**WHAT THE EXERCISE ASKS**
Only one stretch of the data is wanted: the line containing "DFT results", the line containing "According to r²SCAN, Zr2Hf2N3", and every line between them, copied exactly.
== DATA ==
{"compound": "Pt3Si on top of SiGe(110)", "method": "r2SCAN with HSE06 band edges", "n-type Schottky barrier [eV]": 0.82, "p-type Schottky barrier [eV]": 0.22}
{"compound": "Ca5P3O12F(11-20) on SnO2(110)", "method": "r2SCAN+rVV10", "work of separation W_sep [J m⁻²]": 1.52, "shortest interfacial contact distance [Å]": 2.03, "interface dipole [eV]": -2.45}
{"compound": "Fd-3m C(111) on I4/mmm Ba3In2O6(001)", "method": "r2SCAN+rVV10", "shortest interfacial contact distance [Å]": 1.43}
{"compound": "Al2TiO5(010)/MgTi2O5(001) heterojunction", "method": "r2SCAN+rVV10 with HSE06 band edges", "valence band discontinuity ΔEv (positive if higher in the film) [eV]": -0.41, "conduction band discontinuity ΔEc (positive if higher in the film) [eV]": -0.14}
{"compound": "SrIn2O4(001)/SiGe(110) heterojunction", "method": "r2SCAN+rVV10 with HSE06 band edges", "valence band discontinuity ΔEv (positive if higher in the film) [eV]": -2.60, "conduction band discontinuity ΔEc (positive if higher in the film) [eV]": -0.12}
{"compound": "hexagonal BN(0001) on InP(110)", "method": "r2SCAN+rVV10", "work of separation W_sep [J m⁻²]": 0.26, "shortest interfacial contact distance [Å]": 3.35, "interface dipole [eV]": -0.30}
{"compound": "hydrogen interstitial at the TiN(001)/Si(001) interface", "system": "0.67×10¹⁴/cm²", "method": "r²SCAN", "remark": "an idealized interface; this method failed its lab check", "Schottky barrier height change for electrons relative to the clean interface [eV]": -0.02}
{"compound": "Y on InAlP2(110)", "method": "r²SCAN", "interfacial energy γ [J m⁻²]": -2.89}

DFT results

Within r²SCAN, on the structure from HSE06, of the electrons alone, at long wavelengths, orthorhombic SrZnO$_2$ in Pnma, orthorhombic is found to have an index of refraction computed with r²SCAN of 1.971 and an optical birefringence from the r2SCAN functional of 0.044.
- Al2PtPd in P4/mmm: PET-OMat-S (machine-learned potential) lowest q = 0 optical phonon frequency ν_opt (minus sign if imaginary) 69.38 1/cm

Calculated properties

DFT-PBEsol gives AgAlO2 (space group P63/mmc) (+2.25% shear strain between [0001] and [11-20]) an E(ε) − E(0) of 0.330 meV/atom and a shear component of the stress tensor of 0.455 GPa.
Compound & Space group & Case & Functional & Remark & Surface energy γ [J m⁻²] \\
\hline
gamma-manganese(IV) oxide & C2/m & (001) facet, t$_{film}$ = 15.0 Å & DFT (LDA) & not the ground state; doubtful: it includes the strain energy of another functional's geometry & 1.02 \\
2H-copper aluminum dioxide & P6$_3$/mmc & (10-10) facet, t$_{film}$ = 9.9 Å & PET-OMAD-S (machine-learned potential) & - & 1.03 \\
ScAlTa$_2$O$_8$ & Cmmm & (100) facet, t$_{film}$ = 9.7 Å & HSEsol & doubtful: it includes the strain energy of another functional's geometry & 2.57 \\
Be$_2$SnGeP$_4$ & I-4 & (100) facet, t$_{film}$ = 5.3 Å & vdW-DF2 & doubtful: it includes the strain energy of another functional's geometry & 0.99 \\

Simulation summary

According to PBEsol, MgV3Fe8 (R3m) (remark: doubtful) has a net magnetic moment μ of 0.63 μB/atom.
According to PBEsol, ZrLu3As4 (Cmmm) has a theoretical band-gap energy of 0.00 eV.
According to r²SCAN, Zr2Hf2N3 (R3m) (under uniaxial strain of -1.6% in the [0001] direction) has an electronic density of states near the Fermi level (within about 0.2 eV) of 0.627 states/eV per atom, an energy difference ΔE with respect to the unstrained lattice of 3.641 meV per atom and a uniaxial stress σ (positive in tension) of -5.405 GPa.
According to PBEsol+SOC, LuCoAl2 (Cmcm) has an electronic density of states near the Fermi level (within about 0.2 eV) of 0.668 states/eV per atom.
At the PBEsol level, Ba4TeSI2 (Cmmm) shows an average volume per atom of 38.1 Å³/atom.
At the HSE06 level, InAl3As2P2 (P3m1) shows a unit-cell edge length a of 4.008 Å, a length of lattice vector c of 13.17 Å, a mass density of 3.693 g/cc, a mean nearest-neighbour (NN) spacing of 2.420 Å, a shortest P–X distance (X in the first shell) of 2.367 Å and a maximum distance from P to its first-shell neighbors of 2.502 Å.
At the r²SCAN level, Mo3Nb3SiGe (R3) shows an elastic constant C33 of 363.1 GPa, an elastic constant C44 of 130.3 GPa, a Poisson's ratio νH in the Hill approximation of 0.271, an isotropic aggregate VP of 6.592 km/s, a transverse sound velocity vt of the polycrystalline aggregate of 3.693 km/s and a Debye temperature from elastic constants of 488.5 K.
According to r²SCAN, AlMn4 (I4/m) has an average volume per atom of 11.0 Å³/atom.
At the PET-MAD-S 1.6+D3(BJ) (machine-learned potential) level, β-InSe (remark: without LO-TO splitting) shows a highest-frequency Γ mode without LO–TO splitting of 233 cm⁻¹. When it is measured, the highest zone-centre phonon is 227 cm⁻¹ (micro-Raman at room temperature).
At the MACE-MPA-0 (machine-learned potential) level, In12C2P3N (P1) (+2.4% (001) biaxial strain) shows an energy difference ΔE with respect to the unstrained lattice of 3.835 meV per atom and a ⟨σ∥⟩ (tension positive) of 1.149 GPa.
At the SevenNet-l3i5 (machine-learned potential) level, In2ScTe4 (Imma) shows an enthalpy of formation of -0.62 eV per atom.
According to LDA, Ni4La2GeSb3 (P-4m2) (remark: doubtful: it includes the strain energy of another functional's geometry) has an enthalpy of formation of -0.73 eV per atom.
According to PBEsol, perovskite TiCdO3 (Pnma) (under uniaxial strain of +1.6% in the [001] direction) has a strong optical absorption onset E_onset at 10 μm⁻¹ of 2.558 eV, a 589 nm reflectivity of 27.01 %, a 589 nm refractive index of 3.164, an extinction coefficient κ (λ = 589 nm) of 0.001, a 193 nm refractive index of 1.963 and an extinction coefficient κ (λ = 193 nm) of 1.238.
At the HSE06 level, Bi2La8Te4SeS (C2/m) shows an electronic density of states near the Fermi level (within about 0.4 eV) of 0.402 states/eV per atom.
At the rVV10 level, C6H8N2O2 (P21/c) (remark: without LO-TO splitting) shows a highest-frequency Γ mode without LO–TO splitting of 3104 cm⁻¹.
At the r²SCAN level, Cd2KF5 (Immm) shows an electron effective mass m* of 0.49 mₑ.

According to hybrid DFT (HSE06), LiBa2GaO4 (P3_221) has a calculated smallest direct gap of 5.04 eV.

Simulation summary

compound & symmetry & case & method & result \\
\hline
CoHf4As6O24 & No. 148 & - & r2SCAN+U & formation enthalpy -2.28 eV/atom \\
Sc7Hf12TiMo4N24 & C2 & - & DFT-r2SCAN & net magnetic moment μ 0.00 μB per atom \\
FeAl & P21/m & (010) surface & DFT-r2SCAN & E_vac − EF 4.57 eV \\
Lu2SeS2 & No. 71 & - & r2SCAN+rVV10 & calculated density 6.50 g/cc; energy relative to the most stable decomposition products 4 meV/atom; atomization energy per atom 5.86 eV/atom \\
===
**RESULT OF THE EXERCISE**
DFT results

Within r²SCAN, on the structure from HSE06, of the electrons alone, at long wavelengths, orthorhombic SrZnO$_2$ in Pnma, orthorhombic is found to have an index of refraction computed with r²SCAN of 1.971 and an optical birefringence from the r2SCAN functional of 0.044.
- Al2PtPd in P4/mmm: PET-OMat-S (machine-learned potential) lowest q = 0 optical phonon frequency ν_opt (minus sign if imaginary) 69.38 1/cm

Calculated properties

DFT-PBEsol gives AgAlO2 (space group P63/mmc) (+2.25% shear strain between [0001] and [11-20]) an E(ε) − E(0) of 0.330 meV/atom and a shear component of the stress tensor of 0.455 GPa.
Compound & Space group & Case & Functional & Remark & Surface energy γ [J m⁻²] \\
\hline
gamma-manganese(IV) oxide & C2/m & (001) facet, t$_{film}$ = 15.0 Å & DFT (LDA) & not the ground state; doubtful: it includes the strain energy of another functional's geometry & 1.02 \\
2H-copper aluminum dioxide & P6$_3$/mmc & (10-10) facet, t$_{film}$ = 9.9 Å & PET-OMAD-S (machine-learned potential) & - & 1.03 \\
ScAlTa$_2$O$_8$ & Cmmm & (100) facet, t$_{film}$ = 9.7 Å & HSEsol & doubtful: it includes the strain energy of another functional's geometry & 2.57 \\
Be$_2$SnGeP$_4$ & I-4 & (100) facet, t$_{film}$ = 5.3 Å & vdW-DF2 & doubtful: it includes the strain energy of another functional's geometry & 0.99 \\

Simulation summary

According to PBEsol, MgV3Fe8 (R3m) (remark: doubtful) has a net magnetic moment μ of 0.63 μB/atom.
According to PBEsol, ZrLu3As4 (Cmmm) has a theoretical band-gap energy of 0.00 eV.
According to r²SCAN, Zr2Hf2N3 (R3m) (under uniaxial strain of -1.6% in the [0001] direction) has an electronic density of states near the Fermi level (within about 0.2 eV) of 0.627 states/eV per atom, an energy difference ΔE with respect to the unstrained lattice of 3.641 meV per atom and a uniaxial stress σ (positive in tension) of -5.405 GPa.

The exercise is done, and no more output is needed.